Ed goes paragliding.


Why this involves a peculiar head band, I have no idea.


Oh no! Blue alert! Blue alert!


In a car nearby, Ros and Beckett are aghast at the blue alert. Or maybe they're not.


Ed runs away. This is pretty much the same as Ed arriving, except that he's being shot at, so his smile is bigger.


No idea, but it involves nice switches and unnecessary flashing lights, so it gets included.

Having established that Ballantyne has been killed, the gang now have to figure out why. Fortunately they're given a short cut in this, by virtue of Beckett's amazing ability to get himself kidnapped - always a handy way of getting some of the plot explained to you. SACROS, which allows control of satellite broadcasts, is a great way of getting up to naughty things, and consequently is wanted by the bad guys. Said bad guys kidnap Beckett and Ros for somewhat nonsensical reasons; but it leads to fun and games, so who's complaining. Well, Ros, but that's her lookout. Ed comes to the rescue in the nick of time, and the bad guys conveniently explode. The end.


Beckett's first kidnap. Aw. Get used to it, Beckett. It's going to be happening a lot.


Also Ros's first kidnap. She seems to enjoy it less, but then I guess it's not for everyone. Also she's in a car-crushing machine, and that generally isn't much fun unless you're Benton Fraser or Frank Hardy.


Ed speeds to the rescue. Or tries to. Ros has actually freed herself by the time he gets to her, but even if he wasn't much use, he looked cool in the process. Giant grabby claw!


Beckett's first bondage scene. Aw. Get used to it... etc. It's a bizarrely inconvenient way to tie somebody up, both for the bondager and the bondagee. Wouldn't it have been simpler to have used a chair? Note the evil Eastern European lady, this week's master criminal.
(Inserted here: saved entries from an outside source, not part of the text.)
Sr4GeS5 (space group I4, No. 79), neutral S vacancy (V_S) (5-fold site), 40 atoms per supercell, pure elements as reference
functional: LAK
remark: doubtful: it includes the strain energy of another functional's geometry
formation enthalpy: 3.99 eV

Bi4SeS2 (space group R-3m, No. 166), neutral antisite S on the Se sublattice (S_Se), 28 atoms per supercell, pure elements as reference
functional: r2SCAN+D4
remark: doubtful: it includes the strain energy of another functional's geometry
formation enthalpy: -0.06 eV

Ti2CoNiSi2 (space group Pmc21), neutral Ni-on-Ti antisite (next to 4 Co, 2 Ni and 5 Si), 24-atom cell, from the pure elements
functional: HSE06
remark: doubtful: it includes the strain energy of another functional's geometry
formation enthalpy: 1.93 eV

ordered Ta0.5Nb0.5Mo3 (space group P4/mmm, No. 123), neutral antisite Ta on the Nb sublattice (Ta_Nb), 32 atoms per supercell, pure elements as reference
functional: PBEsol
formation enthalpy: -0.12 eV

First-principles data

According to r2SCAN, Sr3AuPO2 (Cmme, #67) has a volumetric mass density of 5.72 g/cm^3, a formation energy with respect to competing phases of 223 meV/atom and an E_coh of 4.48 eV per atom.
At the r2SCAN level, Mo2O3 (R-3c, #167) shows a volumetric mass density of 7.62 g/cm^3, an E_coh of 5.83 eV per atom and a density of states at the Fermi level of 0.125 per eV per atom.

Simulation summary

- NaCa2LaO4 (P2/m): DFT (r2SCAN) mean Bader charge (Na) 0.86 e, mean Bader charge (Ca) 1.54 e, mean Bader charge (La) 2.00 e, mean Bader charge (O) -1.48 e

DFT results

Formula & Symmetry & Case & Theory & Remark & Result \\
\hline
MoSeTe & P63mc & +1.5% biaxial strain in the (0001) plane & GW (G0W0@PBE) & - & calculated energy band gap 0.91 eV \\
Zn8Fe4Dy & Fmmm & - & PBE & - & enthalpy of formation -0.05 eV/atom \\
MnKP & P4/nmm & at 4 GPa & PBE & not the ground state & total magnetic moment per atom 0.43 μB/atom \\
ordered GaTe0.25Se0.25S0.5 & P3m1 & - & HSE06@PBE & - & calculated energy band gap 0.86 eV \\
ordered Sn0.625Si0.375 & P-43m & - & PBEsol & doubtful & polycrystalline shear modulus in the Voigt-Reuss-Hill approximation 26.69 GPa; Hill-averaged Young's modulus 69.00 GPa; C11 82.86 GPa; C12 41.71 GPa; C44 31.77 GPa; Poisson's ratio (Voigt–Reuss–Hill average) 0.292 \\
Ni3Zn3FeGe & P4mm & - & MACE-MPA-0 (machine-learned potential) & - & C44 52.06 GPa \\
ordered Mg0.75Zn0.25O & P3m1 & +3% biaxial strain in the (11-20) plane & PBEsol & - & a-axis length 3.336 angstrom; lattice parameter c 10.49 angstrom; D_calc 3.423 g/cm^3; average distance from each atom to its closest neighbor 1.992 angstrom; minimum first-shell coordination distance d_min of O 1.982 angstrom; distance from O to its farthest first-shell neighbor 2.021 angstrom \\
ordered Sr0.5Ca0.5TiO3 & Cmmm & -1% biaxial strain in the (001) plane & SevenNet-l3i5 (machine-learned potential) & - & energy relative to the unstrained structure 2.174 meV atom⁻¹; half-trace of the in-plane stress tensor (compression negative) -2.927 GPa \\
BaSrZr2O6 & Fm-3m & - & SevenNet-0+D3(BJ) (machine-learned potential) & - & bulk modulus B 161 GPa \\
NiV2 & Fm-3m & - & r²SCAN & - & DOS within ~0.2 eV of E_F 1.688 states/eV per atom; average Fermi velocity 2.502 10⁵ m/s \\
SnPbSeTe & P4/mmm & +2% uniaxial strain along [110], other dimensions held & PET-MAD-S 1.6 (machine-learned potential) & - & energy relative to the unstrained structure 3.869 meV atom⁻¹; σ_uniaxial (tensile > 0) 1.919 GPa \\
Ge2N2O & Cmc21 & -3% biaxial strain in the (010) plane & PBE & - & distance from O to its farthest first-shell neighbor 1.785 angstrom; lattice strain perpendicular to the (010) planes 1.218 % \\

Calculated properties

r²SCAN+rVV10 gives a substitutional Ni impurity at the Ag site in AgNCO (P21/m) (1 in 8) (remark: doubtful: it includes the strain energy of another functional's geometry) a substitution energy of 0.33 eV.

r²SCAN+SOC gives a substitutional Sn impurity at the P site (next to 3 Al and 1 Ga) in AlGa2PSb2 (P1) (1 in 6) (remark: doubtful: it includes the strain energy of another functional's geometry) a substitution energy of 1.57 eV.

MACE-MPA-0 (machine-learned potential) gives a substitutional Au impurity at the Ru site (next to 6 Ru and 8 Zr) in InRu3Zr2 (P4/mmm) (1 in 12) a substitution energy of 0.59 eV.

DFT (LDA) predicts that Sb substituting for Hf (4-fold site) in HfZrS3Te (P2/m) (1 in 4) (remark: doubtful: it includes the strain energy of another functional's geometry) has a substitution energy of 3.88 eV.

DFT-PBEsol gives a substitutional Te impurity at the S site in chalcopyrite AlCuS2 (1 in 16) a substitution energy of 1.57 eV.

DFT-PBEsol predicts that Al substituting for In (site 1 of 2) in MnPt12In3 (P4/mmm) (1 in 6) has a substitution energy of -1.23 eV.

OFR2 gives a substitutional Co impurity at the Mg site in AlB2-type MgB2 (P6/mmm) (1 in 8) a substitution energy of 0.55 eV.

hybrid DFT (HSE06) gives Sn substituting for In (site 2 of 2) in Y3Sc2In2N7 (Imm2) (1 in 4) (remark: doubtful: it includes the strain energy of another functional's geometry) a substitution energy of 0.71 eV.

DFT-PBEsol gives a substitutional Pd impurity at the Au site in Ag2Au (Immm) (1 in 9) a substitution energy of -0.17 eV.

DFT-PBEsol gives Ti substituting for Hf (site 2 of 2) in Hf3Ta2NbC6 (P-3m1) (1 in 9) a substitution energy of 0.30 eV.

optPBE-vdW predicts that I substituting for Te (site 1 of 3) in Ba2AlTe4 (P21/m) (1 in 16) (remark: doubtful: it includes the strain energy of another functional's geometry) has a substitution energy of -0.61 eV.

DFT-PBEsol predicts that a substitutional Au impurity at the Ni site (11-fold site) in Ni5Si2 (P2/m) (1 in 20) has a substitution energy of 1.11 eV.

First-principles data

r2SCAN+rVV10 gives Ta/1H-MoSe2 free-standing monolayer with one Se2 double vacancy, both Se atoms of a column removed (one Ta atom) (at the top of the penetration barrier) a d_⊥ from the sheet mid-plane of 0.01 angstrom, an atoms-in-molecules (AIM) charge on Ta of 1.28 e, a μ_Ta (Hirshfeld) of 0.18 Bohr magnetons, a spin moment of the whole cell (N↑ − N↓) of 1 Bohr magnetons, a minimum Ta–Se distance of 2.43 angstrom and a minimum Ta–Mo distance of 2.52 angstrom. RPBE//rev-vdW-DF2 gives H loss from cyclic CH2CH2CH2CH2CH* to cyclic CH2CH2CH2CHCH* and adsorbed H on Si-terminated TaSi2(10-12) (remark: not checked against measurements) a Δ_rE for separately adsorbed species of 0.44 eV. ωB97X-D3(BJ) predicts that gaseous SnH(NH2)3⁻ (doublet, anion of: triamidohydridotin) (remark: the ion is at best metastable) has a Hirshfeld charge on Sn of 0.17 e, a Hirshfeld charge of the monatomic H ligand on the Sn center of -0.19 e, a Hirshfeld charge on each NH2 ligand of -0.33 e, a net Hirshfeld spin population at the Sn site of 0.54, a Hirshfeld spin on the terminal H bound directly to the central Sn of 0.19 and a lowest Hirshfeld group spin population among the amido ligands of 0.02. r²SCAN gives an O atom (neighbours Zn at 1.99 Å (which has 3 O), Zn at 2.00 Å (4 O), Zn at 2.01 Å (5 O), In at 2.27 Å (5 O); 2.97 Å from the defect) at an O vacancy holding one H (charge -1; as H on metal; the missing O was bonded to 1 In, 1 Ga and 1 Zn; nearest metals Ga at 1.9 Å, Zn at 1.9 Å, In at 2.2 Å, In at 3.5 Å and Ga at 3.5 Å) in amorphous In-Ga-Zn oxide (In:Ga:Zn = 2:1:2) (remark: such values missed their lab check; a learned potential made the glass; it may ionize in a larger cell; metals trap two of the electrons, and in HSE06 such forms are almost never as stable as charge +1) a ¹⁷O quadrupole coupling C_Q (eQV_zz/h) of -3.30 MHz and an EFG asymmetry parameter η of 0.71. optB88-vdW//rev-vdW-DF2 gives the reaction Al(CH3)2I* → Al(CH3)2* + I* on Mo(111) (remark: this method puts whole depositions too far uphill) a Δ_rE for separately adsorbed species of -0.46 eV. r2SCAN+rVV10 gives wurtzite Al0.75Sc0.25N with Ga on 8.33% of the cation sites ((0001) film at +3% biaxial strain, one quasi-random Al32Sc12Ga4N48 cell) an effective coordination number around Al of 4.0, an average bond distance of Al to its bonded neighbors of 1.924 angstrom, an effective coordination number around Ga of 4.0, an average bond distance of Ga to its bonded neighbors of 1.976 angstrom, an effective coordination number around Sc of 4.1 and an average bond distance of Sc to its bonded neighbors of 2.107 angstrom. r²SCAN predicts that an O atom (bonded to 2 In and 2 Ga at 1.89 to 2.40 Å) in amorphous mixed oxide of indium, gallium and zinc in the atomic proportions 2:3:1 (no defects, quench #1) (remark: such values missed their lab check; a learned potential made the glass) has a ¹⁷O quadrupole coupling C_Q (eQV_zz/h) of -3.69 MHz and an EFG asymmetry parameter η of 0.83. HSE predicts that N-vacancy defect near the interface between Al2O3 and GaN(0001) (3.5 Å deep in GaN from interface 2, the N-polar (000-1) face of GaN in contact with Al2O3, 4-fold Ga coordinated) (remark: one site in one model) has a net spin magnetic moment in charge state -1 of 0.00 Bohr magnetons and a shortest Ga-Ga distance across the vacancy in charge state -1 of 2.67 angstrom.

Evil Eastern European Lady decides that Beckett is no use anymore (still not entirely sure what use he was supposed to be anyway, but possibly she just fancied having him around her flat as an interesting conversation piece). Happily Ed arrives in the nick of time, and rather than just shoot them both, she runs away. Ed gives chase, because he's bullet-proof. Or a little mad, one or the other.


How many evil crooks have novelty topiary? I feel there should be a study.


Evil Eastern European Crook Lady is quite sure that escape is certain. Beckett and Ros are close behind, and Ed is whooshing about in the sky just above (in a helicopter - he didn't suddenly grow wings), but she and her confederate have SACROS and they have a fast car. What could possibly go wrong? Quite a lot, as it turns out. In a fit of over-confidence they drive right off the road, and then explode for absolutely no reason at all. Well, we've all done that occasionally. It's wretchedly inconvenient, but these things will happen.


Wheeeee! I have no idea what the sparks are from, but I suppose they might help to explain what happens next. Big emphasis on the 'might'.


Boom!


It's pretty, isn't it.


Let's just look at it again.

Then everybody goes back to Ros's place, and agrees to go into business together. Because what could be more fun than being shot at and kidnapped and nearly crushed in a car-crushing machine and stuff? Nothing, that's what. Except swords and pirates and cowboys, obviously. You didn't get many of them in London in the nineties, though. I know. I looked.

I have another nine episodes of this to go in series one alone. I can already tell that you're pleased.